**Text under study:**
Throughout each level, the look and feel has been the same. It is still medieval but in some cases, with a variety of different backgrounds to it, such as a dungeon, towns square, and an eerie
lake. To get this look, Mario had to do a lot of research. He researched online for medieval castles, weapons, people, landscapes, and even clothing. We tried to be as accurate as we could with the
timeframe we had, making sure this wasn’t just a big “fantasy” game.
2. Clear Goals
There were many changes we had to make in order for us to get this game done on time. Not only did we need to have clear goals, but the adjustment of changes was key to finishing any aspect of the
game. There were originally three different bosses and two different locations we took out of the game. There were many reasons for this; for one we felt like we wanted to polish up the three levels
we had instead of making five levels that were sub-par. Secondly, we basically couldn’t finish all that work in the given amount of time we had. By having three polished locations and one final
boss, we are excited to show it off, even if it is a demo for the larger version.
Since we did make a lot of changes to the game, the production schedule and Game Design Document had to be updated constantly. Even issues we didn’t take into account, such as marketing and
the Behind-The-Scenes video (which can be found here, along with the game) were last minute. Originally, we were going to put a dream cinematic in the beginning
of the game to help move the storyline. This got replaced by the Behind-The-Scenes video because it was a quick and easy project to do. The dream sequence would require a lot of 3D and art time taken
away from the game, which we weren’t willing to sacrifice.
3. Presentation Display
One last hurrah before our game came to a complete finish was to decorate our presentation display in the art gallery for the final demo night. We had so much fun picking out decorations and what
merchandise to hand out, at times we focused more on this than the actual game. Some of the merchandise such as the plushies, t-shirts, and swords we planned on handing out to people that have played
our game. I also ordered some decorations to spice up the area by purchasing medieval decor for an old fashioned look. We took a lot of the game elements and added them into our space. Stand-ups of
Percival, the hero and Astaroth, the demon lord, will be on each side of our display to give people a 3-D look of our game. If we had character costumes, which were mentioned, we would definitely
have been the talk of the night.
Personally, out of everyone’s display, we had gone above and beyond the look and feel of the game and really made people feel like they were there in the medieval times. It might not sound
like much but I will try my best to describe the display. Our section was in the corner of the room and we had two walls to work from. One wall was covered completely by a stone wall
“look-alike” plastic covering. We needed this to cover up the existing white cement-looking wall on that side so instead of feeling like you are in a school, you are in a castle. On top
of the stone wall covering, we added in big pictures of a dungeon door and windows. (Side note: I had purchased a medieval set of decorations so we put most of them on display.) Half of the other
wall was covered by a big black sheet which displayed some pseudo-torches and our game’s t-shirt. The other half was blank (all white) and here is where we displayed our game posters and
landscaped screen shot of the city’s background. Cattycornered between the two walls was a table with two computers on it. Our game was playable on one computer and our Behind-the-Scenes video
was on the other. In-between, there was room to put our design document and art bible for people to browse. To top it off, we had two cardboard stand-ups on each side of our display, one of Astaroth
and one of Percival.

**Problem details:** According to the text under study, what replaced the dream cinematic that was originally going to be put in the beginning of the game?

**Supplied data:**

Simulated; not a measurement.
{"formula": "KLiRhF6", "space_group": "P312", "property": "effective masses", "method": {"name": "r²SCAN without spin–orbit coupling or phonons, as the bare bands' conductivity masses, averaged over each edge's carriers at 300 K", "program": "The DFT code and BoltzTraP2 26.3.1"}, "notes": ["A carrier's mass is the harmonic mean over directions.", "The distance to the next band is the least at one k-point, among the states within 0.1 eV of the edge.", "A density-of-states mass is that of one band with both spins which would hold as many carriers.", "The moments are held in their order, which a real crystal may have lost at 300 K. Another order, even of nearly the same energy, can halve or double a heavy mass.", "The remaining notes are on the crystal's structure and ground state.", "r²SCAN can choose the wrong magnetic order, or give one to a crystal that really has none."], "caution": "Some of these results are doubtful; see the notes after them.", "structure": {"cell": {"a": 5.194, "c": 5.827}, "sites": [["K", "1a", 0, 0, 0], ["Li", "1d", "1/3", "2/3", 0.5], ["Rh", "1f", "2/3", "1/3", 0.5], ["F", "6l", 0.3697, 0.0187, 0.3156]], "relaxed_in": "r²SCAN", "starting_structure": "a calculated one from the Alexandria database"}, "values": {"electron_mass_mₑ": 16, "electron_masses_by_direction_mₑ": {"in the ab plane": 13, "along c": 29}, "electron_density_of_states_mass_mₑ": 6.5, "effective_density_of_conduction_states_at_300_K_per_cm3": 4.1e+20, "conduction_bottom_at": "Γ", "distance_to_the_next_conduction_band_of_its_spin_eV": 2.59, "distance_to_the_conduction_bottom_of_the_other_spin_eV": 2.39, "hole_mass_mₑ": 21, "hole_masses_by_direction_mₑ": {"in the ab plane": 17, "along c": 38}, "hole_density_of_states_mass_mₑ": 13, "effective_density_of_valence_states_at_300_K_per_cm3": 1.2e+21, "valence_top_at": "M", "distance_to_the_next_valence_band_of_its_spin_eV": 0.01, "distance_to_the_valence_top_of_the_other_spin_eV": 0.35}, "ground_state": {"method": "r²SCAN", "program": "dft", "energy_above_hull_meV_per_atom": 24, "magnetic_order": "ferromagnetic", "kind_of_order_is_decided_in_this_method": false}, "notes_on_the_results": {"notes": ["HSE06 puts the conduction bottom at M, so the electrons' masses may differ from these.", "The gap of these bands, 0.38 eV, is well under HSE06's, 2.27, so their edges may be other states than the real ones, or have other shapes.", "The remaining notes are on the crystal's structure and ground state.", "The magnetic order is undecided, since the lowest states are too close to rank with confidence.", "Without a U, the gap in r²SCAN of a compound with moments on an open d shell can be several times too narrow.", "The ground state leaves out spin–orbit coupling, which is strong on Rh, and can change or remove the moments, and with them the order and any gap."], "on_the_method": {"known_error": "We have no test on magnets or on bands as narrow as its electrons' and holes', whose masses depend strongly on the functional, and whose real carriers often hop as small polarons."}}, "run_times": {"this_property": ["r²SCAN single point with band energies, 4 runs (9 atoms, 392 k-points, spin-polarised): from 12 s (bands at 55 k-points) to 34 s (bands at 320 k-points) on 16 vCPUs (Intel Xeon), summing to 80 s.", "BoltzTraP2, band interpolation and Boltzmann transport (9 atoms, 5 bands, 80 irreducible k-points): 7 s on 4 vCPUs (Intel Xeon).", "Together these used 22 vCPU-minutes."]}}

**Answer space:** The Behind-The-Scenes video.